(Excerpted text begins)
March 14, 2005 Radio Commentary -- Iraq: "We Seek no
Wider War"
On February 17, 1965, several months after the partly fictitious Gulf
of Tonkin incident and passage of the wholly real Gulf of Tonkin
resolution, Lyndon Johnson famously said of Vietnam, “We have no
ambition there for ourselves, we seek no wider war,” the last half of
that phrase immortalized by songwriter Phil Ochs.
Those words signaled the almost immediate escalation of U.S.
involvement in Vietnam from support for a murderous counterinsurgency
carried out by the South Vietnamese government to all-out war and a
massive U.S. troop presence.
By the end of the 1960’s, as most people believed the United States
could not win outright, Nixon’s response was to expand the unwinnable
war, resuming bombing of North Vietnam and also spreading the war to
Laos and Cambodia. The primary reason given was that Laos and Cambodia,
as uncontrolled neutral territories, were a base of operations for the
Vietnamese resistance.
(Excerpted text ends)
• _Work to be completed_
According to the radio commentary on Iraq, which songwriter immortalized the last half of Lyndon Johnson's phrase about Vietnam?
(Data extract begins)
Calculated results with some random noise added

Al2O3 [C2/m], iron hopping via vacancies, θ-phase, on Al's site, paired with a vacancy of Al, charge -3, unpaired electrons: 5 / approximate HSE06 / activation energy for migration (along [0 1 0]): 2.49 eV
HfO2 [Pca21], Ta on Hf's site next to Y on Hf's site / approximate HSE06 (remark: some electrons of Ta_Hf–Y_Hf(-3) may be the host's own) / transition level for -1/-3 relative to the VBM: 5.29 eV
4H-SiC, B on C's site / approximate HSE06 / CBM-referenced depth of ε(+1/0): 2.97 eV
wurtzite GaN, Ca atom occupying a Ga site next to an extra, interstitial H atom / approximate HSE06 / fixed-charge binding energy for Ca_Ga(0) + H_i(+1) → Ca_Ga–H_i(+1): 1.36 eV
Estimated by a model fitted to DFT

formula, functional, remark, separation work [J/m²]
Pmc21 InGaN2(010) [wurtzite (10-10)] on a Pna21 zinc germanium nitride (010) substrate, ML-predicted r²SCAN+rVV10, -, 2.04
Pmn21 tungsten ditelluride (001) on a P63/mmc manganese telluride (0001) substrate, ML-predicted r²SCAN+rVV10, this method failed a lab check: work of separation, 0.25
(Data extract ends)
• _Answer_
Phil Ochs